Riffle Shuffle Controls - Part Two
deals with blocking off and includes chapters on The Riffle Glimpse, Blocking Off Defined, More Block Controls, Card Effects, Cull/Stock Shuffles, No Breaks/ No Looking, Cut Controls and Gambling, Numerous routines by Scarne.


Puuh... That's is.
Concerning your question on the difference between the Preliminary Notes and the actual parts: The first two parts are a few pages in the design of a single issue of Epilogue but the preliminary notes and part three are thicker booklets and stand on their own. The pages are numbered from the first preliminary notes to part three which ends with page 201.

Denis
Guest
 

Postby Guest » 06/18/06 11:36 AM

Thanks very much Denis, it's greatly appreciated.


Paul H

It also involves part of the pack being over the edge of the table which appears unnecessary to me. Its all very fascinating to read about however.

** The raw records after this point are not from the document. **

Pd (100) [Fm-3m]/YInO3 (10-10) [P63cm] interface
functional: r2SCAN+rVV10
remark: this method failed a lab check: work of separation
work of separation: 1.62 J/m^2

Cd2SeTe (001) contacted by Pd
functional: r²SCAN
interfacial energy γ: 0.126 J/m^2

Yb (100) [Fm-3m]/WC (10-11) [P-6m2] interface
functional: r2SCAN+rVV10
work of separation: 3.10 J/m^2
minimum atom–atom distance between film and substrate: 2.50 angstrom
contact potential difference: -1.49 eV

P-3m1 Cs2PtC2(10-10) on I-4 Cu2ZnSnS4(100)
functional: r2SCAN+rVV10 with HSE06 band edges
VBM of Cs2PtC2 relative to Cu2ZnSnS4: 1.84 eV
CBM of Cs2PtC2 relative to Cu2ZnSnS4: 2.02 eV

β-Al0.75In0.5Ga0.75O3/β-(Al0.125Ga0.875)2O3 heterostructure, pseudomorphic on β-Al0.5Ga1.5O3(010)
functional: a dielectric-dependent hybrid+SOC
CBM of β-(Al0.125Ga0.875)2O3 relative to β-Al0.75In0.5Ga0.75O3: 0.355 eV
calculated band gap of β-Al0.75In0.5Ga0.75O3: 4.94 eV
calculated band gap of β-(Al0.125Ga0.875)2O3: 5.38 eV

I-42m Cu2WS4(001) on Fd-3m Ge(110), fit 3
functional: r2SCAN+rVV10
work of separation: 0.288 J/m^2
minimum atom–atom distance between film and substrate: 2.48 angstrom
interface dipole (ID): 0.284 eV

Al (100) [Fm-3m]/TiP2S6 (100) [Fdd2] interface
functional: r2SCAN+rVV10
remark: this method failed a lab check: work of separation
work of separation: 0.915 J/m^2

PbPd/Al2O3 gate stack
functional: r²SCAN
remark: a learned potential made the glass
work function Φ of the detached electrode: 3.96 eV
work of separation W_sep without relaxation: 0.239 J/m^2

Fm-3m Au(111) on Pnma BiCuS2(100), fit 2
functional: r2SCAN+rVV10 with HSE06 band edges
remark: this method failed a lab check: a barrier's change between two metals on one substrate
electron barrier height: 0.552 eV
hole barrier height: 0.650 eV

MoTeSe on Bi2Te3
functional: r2SCAN+rVV10 with HSE06 band edges
CBM of MoTeSe relative to Bi2Te3: 0.827 eV

β-In0.25Ga1.75O3/β-In0.5Ga1.5O3 on β-Al0.75In0.5Ga0.75O3(001)
functional: a dielectric-dependent hybrid+SOC
remark: this method failed a lab check: barrier for holes
VBM of β-In0.25Ga1.75O3 relative to β-In0.5Ga1.5O3: -0.0558 eV

Au (110) [Fm-3m]/Rb2SnCl6 (110) [Fm-3m] interface
functional: r2SCAN+rVV10
remark: this method failed a lab check: work of separation
work of separation: 0.292 J/m^2

Fm-3m Pd(111) on R3m InSe(0001)
functional: r2SCAN+rVV10 with HSE06 band edges
remark: this method failed a lab check: a barrier's change between two metals on one substrate
electron barrier height: 0.195 eV
hole barrier height: 0.929 eV

Rh (001) on top of MgF2 (110)
functional: r2SCAN+rVV10
film–substrate separation: 2.11 angstrom

Cmce Bi2TeO6(010) on Fd-3m Si(100)
functional: r2SCAN+rVV10 with HSE06 band edges
VBM of Bi2TeO6 relative to Si: -1.77 eV
CBM of Bi2TeO6 relative to Si: 0.0826 eV

BiGaO3 (001) [Pcca]/MgSiN2 (010) [Pna21] junction
functional: r2SCAN+rVV10 with HSE06 band edges
VBM of BiGaO3 relative to MgSiN2: -0.189 eV
CBM of BiGaO3 relative to MgSiN2: -2.84 eV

That actually makes sense on reflection to avoid a tip off, though I suppose it creates another and the solution isn't the only one, interesting idea though, I wish I'd thought of it.

As for culling the double duke....good heavens, I have no idea how you could possibly manage this cold from a random deck.

I don't think it's that much of a problem, it's just a question of how fast and in how many shuffles. Even Marlo had a section in the Marlo Magazine Volume 6 I believe that examined the concept, but he used a relatively high number of shuffles and didn't approach it very systematically.

Talk to you later.
Guest
 

Postby Guest » 06/18/06 12:07 PM

Originally posted by Drey:
Even Marlo had a section in the Marlo Magazine Volume 6 I believe
You can see a list with all the Marlo approaches from the Magazines 5 and 6 (as well as a few other sources) in the Riffle Culling - section of my archive.